When it comes to drawing conclusions from noisy data, then, it’s hard to disagree with Mastroianni’s view that statistical inference is often exploring the answer “sometimes” to simple questions that we would ideally refine to the point where we can answer “always” or “never”. To give some ecological examples: “Does biodiversity increase ecosystem stability?”; “Do invasive species succeed by escaping their natural enemies?”. Mastroianni then illustrates how “things seem random until you understand ’em“: the history of sciences is partly about people speculating about surprising phenomena until effective prediction becomes possible. At that stage, statistics are no longer needed – although, of course, statistical methods weren’t available until the last hundred years or so, and Mastroianni makes the intriguing suggestion that our obsession with stats may now be hindering progress towards mechanistic understanding.
But the world is incredibly complex (avoiding the reductionistic undertones, we should say it is rich, mysterious and exciting). Indeed, the pre-20th century history of physical sciences, corresponding to the period when statistical methods weren’t much in use, is peculiar for being focused around geometry and kinetics (optics, motion and waves), and abstract physical relations such as gravitation, electrical phenomena and thermodynamics – areas where most phenomena can still be treated deterministically (Dick Stafleu shows how determinism is strictly only relevant where we focus on geometric and kinetic phenomena, as in Newtonian physics). Once we take a scientific interest in how individual things function (from particles to people), various kinds of indeterminacy (from quantum effects to human spontaneity) have a bearing on what happens. And this makes statistical description invaluable. Statistics are needed to help us measure things and quantify laws of nature.
So statistical methods can be indispensable to scientific progress. The young science of ecology (where I was trained) perhaps has more than its share of laws recently elucidated through statistics. Species – area relationships, physiological scaling laws and universal patterns among plant functional traits are three examples where exciting progress has come from large-scale analyses of global data sets, revealing biotic laws that could not have been fully discovered in other ways. Some of this has been facilitated by the definition and cataloguing of functional traits, a project that represents a breakthrough in the application of scientific objectivity.

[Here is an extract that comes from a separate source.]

"agreement": "The slab's 4 methods with dispersion agree on the sign, and span 0.17 eV, or 14% of r²SCAN+rVV10's value. RPBE, without dispersion, has the same sign as r²SCAN+rVV10.", "zero_point_term_to_add_eV": {"r²SCAN+rVV10": -0.13}}], "states": {"about": "All of these are r²SCAN+rVV10's, unless a key names another method. An atom's number is its place in the cell, and a bonded neighbour is any atom within about 1.3 times the sum of the covalent radii, which at a saddle can be a mere contact. Energies count from the surface before the step, with any arriving gas far away. Stiff vibrations are the harmonic ones above 1300 cm⁻¹, of the atoms around the reacting bonds alone. A slab's gap and edges are those of the whole thin slab at its k-points, surface states and underside included, so they aren't the material's own. Where a molecule has no bound empty level, its LUMO is a state of its box. The dipole is the whole cell's, and is positive where its positive end is on top.", "in_order": [{"state": "the surface before the step", "is": "a minimum", "lengths_Å": {"O123–Hf99": 2.03}, "stiff_vibrations_per_cm": [3171, 3840], "bonded_neighbours_Å": {"Hf99": "O123 2.03, O94 2.07, O90 2.12, O103 2.15, O110 2.19, O87 2.19, O76 2.33", "Hf106": "O84 1.99, O94 2.05, O117 2.12, O86 2.13, O111 2.15, O112 2.23", "O123": "H126 0.96, Hf99 2.03"}, "bader_charges_e": {"Hf99": 2.72, "Hf106": 2.72, "O123": -1.25}, "gap_eV": {"r²SCAN+rVV10": 4.86, "HSE06-D3(BJ)": 5.98}, "band_edges_from_the_vacuum_eV": {"r²SCAN+rVV10": {"highest_filled": -7.01, "lowest_empty": -2.15}, "HSE06-D3(BJ)": {"highest_filled": -7.74, "lowest_empty": -1.76}}, "dipole_e_Å": 0.01}, {"state": "the arriving gas", "is": "a molecule of HI", "lengths_Å": {"I127–H128": 1.61}, "stiff_vibrations_per_cm": [2322], "bonded_neighbours_Å": {"I127": "H128 1.61", "H128": "I127 1.61"}, "bader_charges_e": {"I127": 0.06, "H128": -0.06}, "homo_lumo_gap_eV": {"r²SCAN+rVV10": 5.62, "HSE06-D3(BJ)": 6.19}}, {"state": "the adsorbed complex", "is": "a minimum off the path, the lowest that was found with the gas whole, which may lie at another site", "energy_eV": -0.56, "lengths_Å": {"I127–H128": 1.63, "I127–Hf100": 3.34, "I127–O123": 2.9}, "stiff_vibrations_per_cm": [2226, 3358, 3821], "bonded_neighbours_Å": {"Hf100": "O79 2.00, O103 2.11, O112 2.13, O94 2.13, O109 2.16, O88 2.25, I127 3.34", "O123": "H126 0.96, Hf99 2.06", "I127": "H128 1.63, Hf100 3.34", "H128": "I127 1.63"}, "bader_charges_e": {"Hf100": 2.69, "O123": -1.26, "I127": 0.13, "H128": -0.1, "sum over the atoms from the gas": 0.03}, "gap_eV": {"r²SCAN+rVV10": 4.84, "HSE06-D3(BJ)": 5.8}, "dipole_e_Å": 0.09, "other_bonds_since_the_reactants": "Hf100–I127 formed"}, {"state": "the path's start", "is": "no minimum, but the point from which DFT's free relaxation began, as the potential's search placed it", "energy_eV": -0.24, "lengths_Å": {"Hf106–I127": 4.91, "O123–H128": 2.42, "I127–H128": 1.62, "O123–Hf99": 2.05}}, {"state": "the path's end", "is": "a minimum", "energy_eV": -1.68, "lengths_Å": {"Hf106–I127": 2.94, "O123–H128": 1.0, "I127–H128": 3.53, "O123–Hf99": 2.25}, "stiff_vibrations_per_cm": [1633, 3155, 3732, 3790], "bonded_neighbours_Å": {"Hf99": "O94 2.06, O90 2.11, O103 2.12, O87 2.16, O110 2.16, O76 2.19, O123 2.25", "Hf106": "O94 2.07, O84 2.10, O86 2.13, O111 2.19, O112 2.21, O117 2.25, I127 2.94", "O123": "H126 0.96, H128 1.00, Hf99 2.25", "I127": "Hf106 2.94", "H128": "O123 1.00"}, "bader_charges_e": {"Hf99": 2.72, "Hf106": 2.67, "O123": -1.24, "I127": -0.66, "H128": 0.65}, "gap_eV": {"r²SCAN+rVV10": 3.57, "HSE06-D3(BJ)": 4.36}, "dipole_e_Å": -0.3}, {"state": "the surface after the step", "is": "a minimum", "lengths_Å": {"Hf106–I127": 2.92}, "stiff_vibrations_per_cm": [3808], "bonded_neighbours_Å": {"Hf99": "O94 2.03, O110 2.09, O76 2.09, O90 2.10, O103 2.13, O87 2.15", "Hf106": "O84 2.10, O94 2.12, O86 2.18, O117 2.18, O111 2.19, O112 2.20, I127 2.92", "I127": "Hf106 2.92"}, "bader_charges_e": {"Hf99": 2.69, "Hf106": 2.68, "I127": -0.66}, "gap_eV": {"r²SCAN+rVV10": 3.45, "HSE06-D3(BJ)": 4.23}, "band_edges_from_the_vacuum_eV": {"r²SCAN+rVV10": {"highest_filled": -6.21, "lowest_empty": -2.76}, "HSE06-D3(BJ)": {"highest_filled": -6.61, "lowest_empty": -2.38}}, "dipole_e_Å": -0.44}, {"state": "the leaving gas", "is": "a molecule of H₂O", "lengths_Å": {"O123–H128": 0.96}, "stiff_vibrations_per_cm": [1642, 3809, 3913], "bonded_neighbours_Å": {"O123": "H128 0.96, H126 0.96", "H128": "O123 0.96"}, "bader_charges_e": {"O123": -1.14, "H128": 0.57}, "homo_lumo_gap_eV": {"r²SCAN+rVV10": 7.22, "HSE06-D3(BJ)": 7.97}}]}, "structures": {"about": "Positions in Å of the reacting groups and the atoms that hold them, with the vacuum along +z. The minima and saddles are r²SCAN+rVV10's.", "the path's start": "O76 1.63 5.63 12.51; O84 -0.28 2.54 13.59; O86 -3.07 3.52 13.93; O87 3.20 7.20 13.93; O90 2.42 3.66 14.09; O94 -0.01 5.07 14.78; Hf99 1.98 5.60 14.82; O103 0.90 7.45 15.01; Hf106 -1.26 3.46 15.05; O110 4.06 5.24 15.42; O111 -2.21 1.56 15.41; O112 -2.35 5.34 15.57; O117 0.42 2.70 16.11; O123 1.73 5.04 16.78; H126 2.56 4.98 17.25; I127 -0.71 4.50 19.82; H128 0.53 4.92 18.87", "the path's end": "O76 1.63 5.63 12.55; O84 -0.25 2.58 13.63; O86 -3.07 3.54 13.97; O87 3.20 7.21 13.90; O90 2.43 3.65 14.08; O94 0.02 5.06 14.88; Hf99 1.99 5.62 14.70; O103 0.93 7.43 15.03; Hf106 -1.32 3.51 15.18; O110 3.99 5.26 15.44; O111 -2.19 1.50 15.27; O112 -2.36 5.43 15.49; O117 0.53 2.66 16.13; O123 1.75 4.93 16.83; H126 2.61 4.74 17.23; I127 -2.00 3.42 18.04; H128 1.24 4.08 16.78"}, "notes_on_the_results": {"doubts": ["A terminal OH can lean over to bridge two Hf at almost no change of energy, so an adsorbate can move it. On the like face of ZrO₂ every OH is bridging."]}, "run_times": ["search for the step's paths with the learned potential PET-MAD and D3(BJ) (128 atoms): 3,190 s on 16 vCPUs (AMD EPYC).", "starts for a second search with the learned potential PET-MAD and D3(BJ) (128 atoms): 448 s on 8 vCPUs (AMD EPYC).", "searches for saddles and their ends with a learned potential, and not DFT (128 atoms): 71 s on one shared H100.", "single points on a second search's paths with the learned potential PET-MAD and D3(BJ) (128 atoms): 130 s on 4 vCPUs (Intel Xeon).", "r²SCAN+rVV10 relaxation, with the learned potential PET-MAD choosing the steps, 8 runs (125 to 128 atoms): 41 to 283 s each on 16 vCPUs (AMD EPYC, Intel Xeon).", "r²SCAN+rVV10 single point, with a search for lower electronic states, 10 runs (125 to 128 atoms): 95 to 515 s each on 16 vCPUs (AMD EPYC, Intel Xeon).", "r²SCAN+rVV10 relaxation of a molecule in the DFT code, with the learned potential PET-MAD choosing the steps, 2 runs (2 to 3 atoms): 12 to 24 s each on 8 vCPUs (AMD EPYC).", "r²SCAN+rVV10 single point of a molecule in the DFT code, with a search for lower electronic states, 2 runs (2 to 3 atoms): 15 to 20 s each on 8 vCPUs (AMD EPYC).", "r²SCAN+rVV10 search for saddles and their ends in the DFT code, with the learned potential PET-MAD choosing the steps (128 atoms): 320 s on 16 vCPUs (AMD EPYC).", "search for the lowest product with the learned potential PET-MAD and D3(BJ) (128 atoms): 305 s on 16 vCPUs (AMD EPYC).", "first guesses at the step's saddles with the learned potential PET-MAD and D3(BJ) (128 atoms): 315 s on 16 vCPUs (Intel Xeon).", "relaxations with a learned potential, and not DFT (125 atoms): 21 s on one shared H100.", "checks of the proposed structures with the learned potential PET-MAD and D3(BJ) (128 atoms): 36 s on 8 vCPUs (Intel Xeon).", "relaxations with the learned potential PET-MAD and D3(BJ) (125 atoms): 89 s on 8 vCPUs (AMD EPYC).", "rev-vdW-DF2 single point, with a search for lower electronic states, 2 runs (125 to 126 atoms): 53 to 205 s each on 16 vCPUs (AMD EPYC, Intel Xeon).", "RPBE single point, with a search for lower electronic states, 2 runs (125 to 126 atoms): 41 to 61 s each on 16 vCPUs (AMD EPYC).", "HSE06-D3(BJ) single point, with a search for lower electronic states (125 atoms): 511 s on 16 vCPUs (AMD EPYC).", "ωB97M-V single point, with a search for lower electronic states (125 atoms): 1,576 s on 16 vCPUs (AMD EPYC).", "rev-vdW-DF2 single point of a molecule in the DFT code, with a search for lower electronic states, 2 runs (2 to 3 atoms): 14 to 15 s each on 8 vCPUs (AMD EPYC).", "RPBE single point of a molecule in the DFT code, with a search for lower electronic states, 2 runs (2 to 3 atoms): 9 to 11 s each on 8 vCPUs (AMD EPYC).", "HSE06-D3(BJ) single point of a molecule in the DFT code, with a search for lower electronic states, 2 runs (2 to 3 atoms): 14 to 17 s each on 8 vCPUs (AMD EPYC).", "ωB97M-V single point of a molecule in the DFT code, with a search for lower electronic states, 2 runs (2 to 3 atoms): 48 to 53 s each on 8 vCPUs (AMD EPYC).", "HSE06-D3(BJ) single point, with a search for lower electronic states (126 atoms): 23 s on one H200.", "ωB97M-V single point, with a search for lower electronic states (126 atoms): 50 s on one H200.", "rev-vdW-DF2 single points on 3 structures in the DFT code, with a search for lower electronic states (128 atoms): 234 s on 16 vCPUs (AMD EPYC).", "RPBE single points on 3 structures in the DFT code, with a search for lower electronic states (128 atoms): 227 s on 16 vCPUs (AMD EPYC).", "HSE06-D3(BJ) single points on 3 structures in the DFT code, with a search for lower electronic states (128 atoms): 61 s on one H100.", "ωB97M-V single points on 3 structures in the DFT code, with a search for lower electronic states (128 atoms): 150 s on one H100.", "r²SCAN+rVV10 force constants by finite differences in the DFT code, 4 runs (125 to 128 atoms): 535 to 1,273 s each on 16 vCPUs (AMD EPYC).", "r²SCAN+rVV10 force constants by finite differences in the DFT code, 2 runs (2 to 3 atoms): 31 to 55 s each on 8 vCPUs (AMD EPYC)."]}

Yet I agree strenuously with the central thesis of Mastroianni’s article. Key problems begin with the project to use frequentist statistics to deliver yes/no answers (or strictly, “yes/don’t-know” answers) to simplistic questions. The development of the null-hypothesis test was a major achievement with important applications, but it was also a triumph of 20th-century positivist thought. And such tests and their P-values have now overrun the literature in the human and social sciences; too few people are trying to conceptualise and measure quantities objectively. A common short-cut is to ‘theorise’ about notions that might be related to each other, run a survey yielding relevant Likert scores, and then proceed to test null hypotheses about these Likert scores (or customised constructs based on them). This has become a quick route to generating large numbers of articles that are, too often, not replicable or even reproducible. Positivism, as part of the larger secularisation project, eventually cuts off the branch on which it sat.
So my overall view is that the social sciences need more real statistics and fewer P-values. ‘Real statistics’ means discovering useful quantities and estimating values for meaningful parameters, rather than yes/no answers.
What about the Kingdom of God? Many Christians have been brought up to assume that there’ll be nothing like research in the age to come, but I disagree. Perhaps God could give us accounts of how everything works that would satisfy all possible research questions, but I doubt we’d be able to understand them. Much like a child asking “why” questions to an academic parent, I think we’d fail to grasp advanced explanations without embarking on an extended programme of study. I can even imagine that, asked about exactly why there are more species towards the Equator, what explains memory loss, or the factors that make for a successful business, our Creator would prescribe some of us a data-gathering programme, followed by a bout of really serious statistical modelling.